An apparently homeless man is found shot in an alley and the first officer who arrived on the scene informs Cole that before he died the man claimed to be Cole’s father. Cole of course never knew who his father was as his mother who was mentally unstable had the habit of disappearing for long periods. Cole was conceived during one of these periods and the only clue he has ever had about his father was that he was a “human cannonball” in a circus. Cole has always wanted to track down his father at one stage it got to the point of an obsession. As Cole looks into the dead man’s past, he is unaware that his has made himself the target of an accomplice of the deceased man.
This is a much more of an emotional and personal novel than one would normally expect. Cole struggles fiercely to ascertain whether the dead man’s last words are in fact true only to find himself with his longtime partner Joe Pike watching his back as he is caught up in an extremely dangerous game where he is the bait. This does not however stop him from using people and in this case, it is the besotted Carol Starkey first seen in Demolition Angel. Despite the snappy dialogue and the bursts of violence, that takes place the best thing about this series as a whole is the intensity and the character driven studies of people that surface in Crais’s writing. In this case, we see that the reason Cole became a detective stems from his incessant need to track down his father.

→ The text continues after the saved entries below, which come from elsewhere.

Calculated properties

Sr3SnHf2O9 (P4/mmm, No. 123), at 1.5 GPa by r²SCAN (remark: doubtful: two programs disagree under PBEsol) -> hole effective mass (harmonic mean over directions) 1.320 m₀
LiGeBiTe3 (P3m1, No. 156) by r²SCAN -> hole effective mass (harmonic mean over directions) 0.337 m₀, Hill-averaged shear modulus GH 12.96 GPa, VRH Young's modulus 34.21 GPa, elastic stiffness coefficient c11 68.95 GPa, elastic stiffness coefficient c12 21.10 GPa
ZrTiGe2O8 (I-4, No. 82), +2.4% biaxial strain in the (001) plane, other dimensions held by GGA-PBEsol -> hole effective mass (harmonic mean over directions) 0.975 m₀, strain energy 20.19 meV atom⁻¹, mean in-plane normal stress in the tension-positive convention 12.91 GPa
C4H12CdI2N4S4 (Fdd2) by r2SCAN+D3(BJ) (remark: doubtful) -> hole effective mass (harmonic mean over directions) 4.031 m₀
Ag2MgSnSe2Te2 (C2, No. 5) by mBJ -> hole effective mass (harmonic mean over directions) 0.410 m₀
Ti3Pt3Ge2Si (Imm2, No. 44), +1.6% biaxial strain in the (001) plane by GGA-PBEsol -> hole effective mass (harmonic mean over directions) 0.701 m₀, strain energy 5.219 meV atom⁻¹, mean in-plane normal stress in the tension-positive convention 3.143 GPa
Sr4GeTeSe4 (I4/m, No. 87) by N12 (remark: doubtful) -> hole effective mass (harmonic mean over directions) 0.217 m₀
C5H4Br2OS2 (C2/c, No. 15), at 3 GPa by GLLB-SC -> hole effective mass (harmonic mean over directions) 0.856 m₀
Ba4Ta2O9 (P63/m, No. 176) by LDA (remark: doubtful) -> hole effective mass (harmonic mean over directions) 7.321 m₀
ordered Sn0.2Ge0.8Te (Cm, No. 8), +2% uniaxial strain along [100], other dimensions held by mBJ -> hole effective mass (harmonic mean over directions) 0.076 m₀
LiAg2TaSe4 (I-4, No. 82), -3% uniaxial strain along [100] by SG4 (remark: doubtful) -> hole effective mass (harmonic mean over directions) 1.299 m₀
K4Cu2AsSb (Amm2, No. 38), -3% uniaxial strain along [100] by revTPSS -> hole effective mass (harmonic mean over directions) 1.566 m₀
Mg2BeS2Te (Cmc21) by r²SCAN (remark: doubtful) -> hole effective mass (harmonic mean over directions) 0.682 m₀
C16H10CdN4O2 (P-1, No. 2) by N12 -> hole effective mass (harmonic mean over directions) 2.773 m₀
YBiCu2Te4 (P2/m, No. 10) by GGA-PBEsol (remark: doubtful) -> hole effective mass (harmonic mean over directions) 0.480 m₀
BaScTe2F (P4/mmm) by TASK -> hole effective mass (harmonic mean over directions) 0.374 m₀
AuAl3In2Se8 (P-4) by r²SCAN -> hole effective mass (harmonic mean over directions) 0.983 m₀, median optical excitation energy 5.378 eV
Pb3Zn2S5 (I4/mmm, No. 139) by r²SCAN -> hole effective mass (harmonic mean over directions) 0.409 m₀
CaOF (C2/m, No. 12), +3.6% biaxial strain in the (001) plane by r2SCAN+rVV10 (remark: doubtful) -> hole effective mass (harmonic mean over directions) 7.563 m₀
CdBH5 (C2/c, No. 15) by LDA -> hole effective mass (harmonic mean over directions) 1.005 m₀
KVCl6 (F-43m, No. 216), +1% uniaxial strain along [111] by r²SCAN (remark: doubtful) -> hole effective mass (harmonic mean over directions) 1.626 m₀
AgAlGeS4 (I-4), +2% uniaxial strain along [001], other dimensions held by vdW-DF-C09 -> hole effective mass (harmonic mean over directions) 1.268 m₀
Al2SeSCl2 (Pm, No. 6) by PBEsol+D3(BJ) -> hole effective mass (harmonic mean over directions) 0.738 m₀, Hill-averaged shear modulus GH 15.76 GPa, VRH Young's modulus 40.14 GPa, median optical excitation energy 7.050 eV, ν (Hill average) 0.274
YGaN2 (P-3m1) by LDA (remark: doubtful: the gap is so narrow that the bands may be inverted) -> hole effective mass (harmonic mean over directions) 0.407 m₀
MgLaZnIn (F-43m), (110) surface, 10.2 Å film
functional: r2SCAN+SOC
remark: doubtful: it includes the strain energy of another functional's geometry
surface energy: 0.8 J m-2

ordered SnS1.25Se0.25Te0.5 (Pm), As-for-S substitution (site 5 of 5), 1 in 10
functional: r2SCAN+D3(BJ)
substitutional energy: 1.1 eV

LaAu2GaSi (P4/nmm), neutral Si vacancy, 40-atom cell, from the pure elements
functional: HSE
remark: doubtful: it includes the strain energy of another functional's geometry
formation energy: 1.8 eV

A15 Nb3Pt, W-for-Nb substitution, 1 in 24
functional: r2SCAN+SOC
electronic density of states near the Fermi level (within about 0.4 eV): 1.026 states/eV per atom

ZrGe2N4 (I-42d)
functional: HSE
remark: doubtful: the cell and its end members may not have kept one structure
energy relative to the composition-weighted average of Zr3N4 and Ge3N4 in their I-43d forms: 84.62 meV atom⁻¹

Al2GaB3N6 (P31m)
functional: MACE-MPA-0 (machine-learned potential)
atomic volume: 8 Å^3/atom

Rb2RuCl5Br (I4mm)
functional: GGA-PBEsol
magnetic moment: 0.2 μB per atom

U4SbPN4 (Cmmm)
functional: PBEsol+SOC
remark: doubtful: the cells may be in different spin or electronic states, so their differences needn't come from the stated change
energy relative to the composition-weighted average of U2SbN2 and U2PN2 in their I4/mmm forms: 28.82 meV atom⁻¹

Calculated properties

[DFT (LDA)] tetragonal Cd2GeSe4 in I-4: cell volume per atom = 25.1 Å³ per atom
[TASK] monoclinic CuBTeSe in Cc: calculated min. direct gap = 1.742 eV
[DFT-PBEsol] monoclinic SnGeSe4 in C2, uniaxially strained by -3% along [100], zero transverse strain: lowest zone-centre optic mode frequency (negative when imaginary) = 39.64 cm⁻¹
[PET-MAD-S 1.6 (machine-learned potential)] tetragonal HfZr4Cu in P4/mmm: bulk modulus B_0 = 86 GPa
[MS0] orthorhombic Fe2CoPd in Cmmm: cell volume per atom = 12.6 Å³ per atom
[DFT-r2SCAN] tetragonal Mn2FeAl3 in P4/mmm, +2.25% shear, axes [001] and [110] (remark: without LO-TO splitting): highest Γ-point phonon frequency = 355 cm⁻¹
[HSE06+D3(BJ)] monoclinic Cd4Sb3AsBr4 in Cm: calculated band-gap energy = 0.89 eV
[DFT-HSE06] tetragonal SrAuIn2Ge in I4mm, uniaxial strain ∥ [110]: +0.5% (remark: without LO-TO splitting): highest Γ-point phonon frequency = 210 cm⁻¹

It is not often that one comes across a book that leaves the reader with a lump in their throat, but in this case, The Forgotten Man does it quite easily. It goes without saying that Crais’s Elvis Cole books are much more heartfelt than his standalones and The Forgotten Man is no exception. Once again, Robert Crais has provided his legion of fans with an outstanding novel that elucidates more than a few of Cole’s insecurities.